A sign that read “Save Marriage From Bigotry” poked out from a sea of umbrellas at Willard Park in Cleveland, Ohio Saturday, where people gathered to protest the passage of gay marriage bans in California, Florida and Arizona on November 4.

Despite a bitter cold wind and drenching rain, an estimated crowd of 300 gathered at the corner of East 9th and Lakeside Ave. only blocks away from City Hall, where an ironic rubber stamp sculpture rests with the word FREE.

Several police cars surrounded the protest, but there was no visible evidence of counter-protesters and plenty of passersby in cars honked in support.

Cities across America – and some international cities, as well – participated in Join the Impact, a grassroots response to passage of California's gay marriage ban patched together in one week from social websites on the Internet and text messaging.

Traffic at the event's official site jointheimpact.com was so strong it overwhelmed the website and crashed the server, organizers said.

Protesting the passage of California's gay marriage ban in cities outside of California is just another sign of the heartbreak felt by the gay and lesbian community nationwide.

“Civil marriages are a civil right, and we're going to keep fighting until we get the rights we deserve as American citizens,” Karen Amico, who was protesting in Philadelphia, told The Associated Press.

“We are the American family, we live next door to you, we teach your children, we take care of your elderly,” said Heather Baker in Boston. “We need equal rights across the country.”
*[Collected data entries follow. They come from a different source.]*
Cu 3.975 -7.257 2.463
Cu -3.973 -7.156 2.454
Cu 7.867 -7.156 2.452
S -1.984 -5.936 2.461
S 5.874 -5.939 2.458
S -5.822 -5.761 2.508
Ba 0.029 -3.526 2.48
Ba 3.866 -3.521 2.514
Cu -7.79 -6.987 2.578
S 1.945 -6.132 2.608
S -0.056 -8.503 4.411
S 3.945 -8.507 4.41
S -3.938 -8.414 4.374
S -1.898 -1.693 4.367
S 1.944 -1.67 4.373
Sc 0.009 -13.417 4.923
Sc -1.972 -6.762 4.902
Sc 5.865 -6.765 4.898
Sc -5.855 -6.689 4.928
Sc 1.947 -6.827 4.974
S -1.963 -11.749 5.438
S 1.946 -11.703 5.446
S 0.004 -5.073 5.415
S 3.897 -5.076 5.413
S -3.88 -5.022 5.436
Ba -3.922 -10.034 7.305
S 5.923 -7.659 7.309
S -2.027 -7.646 7.312
Cu -0.063 -6.397 7.267
Cu 3.965 -6.403 7.262
Ba -1.931 -3.313 7.306
Ba 1.954 -3.319 7.324
Ba -0.014 -9.993 7.376
Ba 3.912 -9.996 7.377
S 1.949 -7.555 7.432
S -5.863 -7.538 7.371
Cu -3.908 -6.266 7.359
Cu 7.799 -6.275 7.358
Cu -7.787 -6.236 7.362
S 0.023 -0.816 7.369
S -0.396 -5.177 9.123
S 4.307 -5.179 9.109
S 1.946 -11.596 9.232
S -1.921 -11.707 9.253
S -3.922 -4.985 9.262
Sc -2.039 -6.821 9.797
Sc 5.931 -6.824 9.79

One interstitial Ba atom (Ba11Cu10S30Sc10, charge +2), loosely relaxed in r2SCAN:
61
Lattice="0 0 9.806 -9.7337 -6.7237 0 9.7337 -6.7237 0" pbc="T T T"
Sc -0.013 -13.326 0.057
Sc 1.948 -6.943 0.093
Sc -2.05 -6.836 0.063
Sc 5.943 -6.836 0.067
Sc -5.826 -6.603 0.053
S -4.013 -8.46 0.576
S -0.034 -8.5 0.587
S 3.929 -8.499 0.592
S -1.824 -1.735 0.584
S 1.953 -1.36 0.944
S -0.114 -12.422 2.501
Ba -2.025 -10.118 2.5
Ba 1.945 -10.102 2.507
Cu -3.967 -7.21 2.501
Cu 0.001 -7.212 2.503
Cu 3.894 -7.212 2.511
Cu 7.862 -7.213 2.517
Cu -7.787 -6.543 2.492
S -1.991 -5.99 2.506
S 5.886 -5.99 2.509
S 1.948 -5.92 2.507
S -5.727 -5.698 2.499
Ba -0.106 -3.522 2.513
Ba 4.001 -3.524 2.508
Ba -3.817 -3.396 2.506
S 1.94 -1.361 4.045
S -4.013 -8.46 4.427
S -0.036 -8.497 4.418
S 3.927 -8.5 4.422
S -1.83 -1.739 4.436
Sc -0.014 -13.33 4.948
Sc 1.948 -6.939 4.918
Sc -2.046 -6.836 4.943
Sc 5.94 -6.839 4.948
Sc -5.83 -6.604 4.943
S -0.123 -5.196 5.397
S 4.023 -5.205 5.407
S -1.954 -11.782 5.525
S 1.946 -11.712 5.53
S -3.887 -5.057 5.52
Ba 1.96 -3.26 5.907
Ba -3.89 -10.065 7.411
Ba 0.002 -10.012 7.402
Ba 3.891 -10.012 7.404
S -5.922 -7.689 7.403
S -1.962 -7.604 7.404
S 5.86 -7.611 7.411
S 1.947 -7.548 7.409
Cu -3.948 -6.38 7.404
Cu 7.842 -6.38 7.411
Cu -7.787 -6.335 7.405
Cu 0.006 -6.254 7.409
Cu 3.896 -6.265 7.423
Ba -1.95 -3.343 7.406
S 0.083 -0.966 7.407
Ba 1.939 -3.274 8.892
S -1.952 -11.779 9.291
S 1.946 -11.709 9.281
S -3.889 -5.055 9.286
S -0.134 -5.2 9.417
S 4.022 -5.194 9.423

One interstitial Cu atom (Ba10Cu11S30Sc10, charge +1), loosely relaxed in r2SCAN:
61
Lattice="0 0 9.806 -9.7337 -6.7237 0 9.7337 -6.7237 0" pbc="T T T"
Sc -5.803 -6.751 0.006
Sc -1.958 -6.743 0.013
Sc 5.854 -6.743 0.012
Sc -0.038 -0.027 0.007
Cu 1.945 -4.115 0.361
S -3.87 -8.452 0.538
S 0.005 -8.449 0.529
S 3.89 -8.45 0.529
S -1.967 -1.728 0.537
S 1.948 -1.822 0.563
Cu -7.785 -7.201 2.441
Cu 0.044 -7.143 2.424
Cu 3.852 -7.141 2.422
S -1.941 -5.899 2.445
S 5.837 -5.899 2.445
S 1.947 -5.789 2.354
S -0.005 -12.657 2.454
Ba -1.916 -10.183 2.453
Ba 1.935 -10.208 2.462
Cu -3.868 -7.198 2.458
Cu 7.764 -7.199 2.458
S -5.834 -5.932 2.454
Ba -3.907 -3.459 2.453
Ba -0.107 -3.388 2.646
Ba 3.997 -3.39 2.646
S 0.018 -8.404 4.342
S 3.874 -8.406 4.338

“And sometimes it feels we felt our whole lifetime digging out the lies that other people tell about us, but the truth is this: We are a movement based on love,” said Reverend Dr. Penny Nickson at San Francisco's rally.

“I'm proud to be a black woman, and I'm proud to be gay,” comedian Wanda Sykes told the crowd attending a Las Vegas rally.

“Gay, straight, black, white. Marriage equality is a civil right,” protesters chanted at a rally in Albany, New York.

“Equal rights for all God's children,” a speaker said in Cleveland.

“No one in this country should be a second-class citizen,” Kellan Baker who helped organize the event told a crowd of more than 500 at Lafayette Park across from the White House.

The wildfire of protests sparked by California voters' decision to amend their constitution to ban gay marriage has been the unforeseen political boomerang that stunned both traditional suit-and-tie gay activists and opponents of gay marriage.

There was only a minuscule outcry heard when thirty states began banning gay marriage ten years ago, but California has been a game changer.

In California, voters not only banned gay marriage, they also reversed a California Supreme Court ruling issued in May that allowed gay marriages to begin. That ruling was based on the equal protection clause of the California constitution. Passage of the gay marriage ban leaves 18,000 gay marriages hanging by a thread.

Months before Election Day, resentment started brewing on the Internet over the notion that it is fair or democratic to revoke rights granted by the constitution and upheld by the California Supreme Court, providing a ready-made base of pro-gay foot soldiers eager to express their disappointment; it only took a text message or social invitation to propel thousands to protest.

Seattle blogger Amy Balliett, one of the organizers of Join the Impact, said she expected 1 million people to protest in unison Saturday against gay marriage bans at over 300 rallies nationwide.